Assigned task
According to the court syllabus below, in what month and year did the Advisory Committee on Professional Ethics receive the request concerning attorneys who concentrate on collections law practice?

Text shown
/---

On review of a decision of the Advisory Committee on Professional Ethics.
Chief Justice Wilentz and Justices Handler, Pollock, O'hern, Garibaldi, Stein, and Coleman join in the Court's opinion.
(This syllabus is not part of the opinion of the Court. It has been prepared by the Office of the Clerk for the convenience of the reader. It has been neither reviewed nor approved by the Supreme Court. Please note that, in the interests of brevity, portions of any opinion may not have been summarized).
In the Matter of Advisory Committee on Professional Ethics Docket No. 22-95 (A-121-95)
Argued March 11, 1996 -- Decided June 13, 1996
The Advisory Committee on Professional Ethics (ACPE) is a Supreme Court committee that receives inquiries from members of the bar and renders opinions on issues arising out of the Rules of Professional Conduct. In April 1995, the ACPE received such a request from the New Jersey State Bar Association, the Bar of the Special Civil Part, and the Commercial Collection Agency Section of the Commercial Law League of America (CLL). The inquirers wanted the ACPE's opinion on whether attorneys who concentrate on collections law practice may endorse checks they receive in their clients' names and deduct the attorney's contingent fee without the clients' express consent after full disclosure in each matter.

\---

Input data
/---

Experimentally, BC2N (phase not stated) has a band gap of 2.0 eV. According to TPSS, BC2N (P2221) has a calculated largest eigenvalue gap in the neighborhood of the Fermi level of 2.165 eV and a calculated gap between the highest occupied and lowest unoccupied levels of 2.165 eV.
According to WC, the (110) face of fcc aluminum (8.5 Å slab) has a density of states within about 0.2 eV of the Fermi energy of 0.531 states/eV per atom.
At the DFT-PBE level, Pb substituting for Al (next to 8 Al and 4 Ta) in TiTaAl6 (P4/mmm) (1 in 24) shows a ΔE_sub of 2.45 eV.
At the DFT-PBE level, the (010) surface of NbW (Cmmm) (4.6 Å film) shows a density of states within about 0.2 eV of the Fermi energy of 1.247 states/eV per atom.
According to DFT-PBE, the (11-20) face of NbMoN2 (P63/mmc) (5.8 Å slab) has a WF of 3.73 eV.
According to rev-vdW-DF2, a neutral W vacancy (site 3 of 4) in W4S7Te (P3m1) (36-atom cell, μi = μi(pure element)) (remark: doubtful: it includes the strain energy of another functional's geometry) has an E_f of 6.09 eV.
According to DFT (r2SCAN), the (11-20) face of GaAlNP (P3m1) (7.0 Å slab) has an IP of 5.46 eV.
At the DFT (LDA) level, a neutral Ge vacancy in B20 cobalt monogermanide (32-atom supercell) (remark: doubtful: the moment doesn't fit the electron count, so bands are partly filled on this k-mesh) shows a net magnetic moment of the simulation cell (spin only) of 2.671 μ_B and a maximum atom-resolved spin moment of 0.293 μ_B.
According to DFT-PBEsol, BaRu2P2 (I4/mmm) has a density of states within about 0.4 eV of the Fermi energy of 0.340 states/eV per atom.
According to DFT-PBE, the (101) face of cadmium indium selenide (CdIn2Se4) (I-42m) (5.3 Å slab) has an average nearest-neighbour interatomic distance of 2.531 angstrom, a film thickness t from the outermost nuclear positions of 4.283 angstrom and a minimum interatomic distance of 2.474 angstrom.
According to DFT-PBE, Sn2CSi5 (Cm) has an atomic volume of 21.1 Å³ per atom.
According to DFT (r2SCAN), a neutral P vacancy (site 2 of 4) in GaAl3P4 (P1) (32-atom cell, from the pure elements) has an E_f of 4.53 eV.
When bulk HfSiO4 (amorphous) is measured, the band gap is 6.0 eV. At the HSE06@PBE level, the (100) face of hafnium orthosilicate (HfSiO4) (Pmn21) (6.0 Å slab) shows a calculated electronic band gap of 5.82 eV.
At the DFT (r2SCAN) level, the (0001) face of ThCd3 (P63/mmc) (4.9 Å slab) shows an average nearest-neighbour interatomic distance of 3.065 angstrom, a film thickness t from the outermost nuclear positions of 2.985 angstrom and a minimum interatomic distance of 3.028 angstrom.
As measured, MoTe2 (1T' (monoclinic), P21/m) has a work function of 4.5 eV (film, UPS). According to PBE+D2, a sheet of MoTe2 (P21/m) (1 layer) has a WF of 4.41 eV.
At the PET-OMat-S+D3(BJ) (machine-learned potential) level, Ga4In4As3PSb4 (P3m1) shows a heat of formation of -0.13 eV per atom.
At the r2SCAN+D3(BJ) level, a 2D form of SnSTe (P3m1) (2 layers thick) shows a density of states within about 0.2 eV of the Fermi energy of 0.250 states/eV per atom.
According to revPBE, Ag incorporated on the Ca sublattice (4-fold site) in orthorhombic dicalcium stannide (site fraction 1/16) has a calculated gap between the highest occupied and lowest unoccupied levels of 0.000 eV.
According to rSCAN, the (010) surface of CaZn3O4 (Amm2) (11.8 Å film) (remark: doubtful: the cells may differ in a second way, such as a distortion that only some of them made, so their differences needn't come from the stated change) has a calculated electronic band gap of 1.70 eV.
At the DFT-PBE level, Ni incorporated on the Cu sublattice (next to 8 Al and 6 Cu) in RuIrCu6Al8 (Cmmm) (doped with 8.33% nickel) shows a density of states within about 0.4 eV of the Fermi energy of 0.247 states/eV per atom.
According to r2SCAN+D3(BJ), AuAg9In2 (P4/mmm) has a density of states within about 0.4 eV of the Fermi energy of 0.283 states/eV per atom.
At the PET-OMAD-S (machine-learned potential) level, In2NP (P3m1) shows an atomic volume of 20.2 Å³ per atom.
According to PET-MAD-S 1.6 (machine-learned potential), In4BiP3 (I4mm) has a heat of formation of 0.07 eV per atom.
According to DFT (LDA), a neutral B vacancy in orthorhombic OsB2 (Pmmn) (24-atom cell) has a density of states within about 0.4 eV of the Fermi energy of 0.189 states/eV per atom.
At the DFT-PBEsol level, Sn incorporated on the In sublattice (site 2 of 6) in In6N5P (P3m1) (site fraction 1/24) (remark: doubtful) shows a ΔE_sub of 0.38 eV.
According to SevenNet-l3i5 (machine-learned potential), Sn incorporated on the Sb sublattice in a sheet of GeBiSbSe4 (site fraction 1/4) has a ΔE_sub of -0.44 eV.
At the DFT-PBEsol level, AgCuAl2 (P-6m2) shows a density of states within about 0.4 eV of the Fermi energy of 0.256 states/eV per atom.
According to DFT-PBE, the (001) face of Ta2VC3 (Immm) (9.2 Å slab) (remark: doubtful: it includes the strain energy of another functional's geometry) has an E_surf of 3.39 J/m^2.
At the DFT-PBE level, P substituting for N (site 2 of 6) in InGaN2 (P3m1) (1 in 18) shows a calculated gap between the highest occupied and lowest unoccupied levels of 0.000 eV.
As measured, GeSe (orthorhombic layered, Pnma) has an ionisation energy of 5.48 eV (XPS). At the hybrid DFT (HSE06) level, a sheet of alpha-GeSe (Pnma) (1 layer) shows an IP of 4.75 eV.
According to DFT (r2SCAN), the (10-11) face of Sn4As3 (R-3m) (7.0 Å slab) has a WF of 4.44 eV.
At the DFT-PBE level, a neutral Zn vacancy (site 2 of 2) in MnZnO2 (P1) (32-atom cell, μi = μi(pure element)) shows an E_f of 1.91 eV.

\---

Task output
April 1995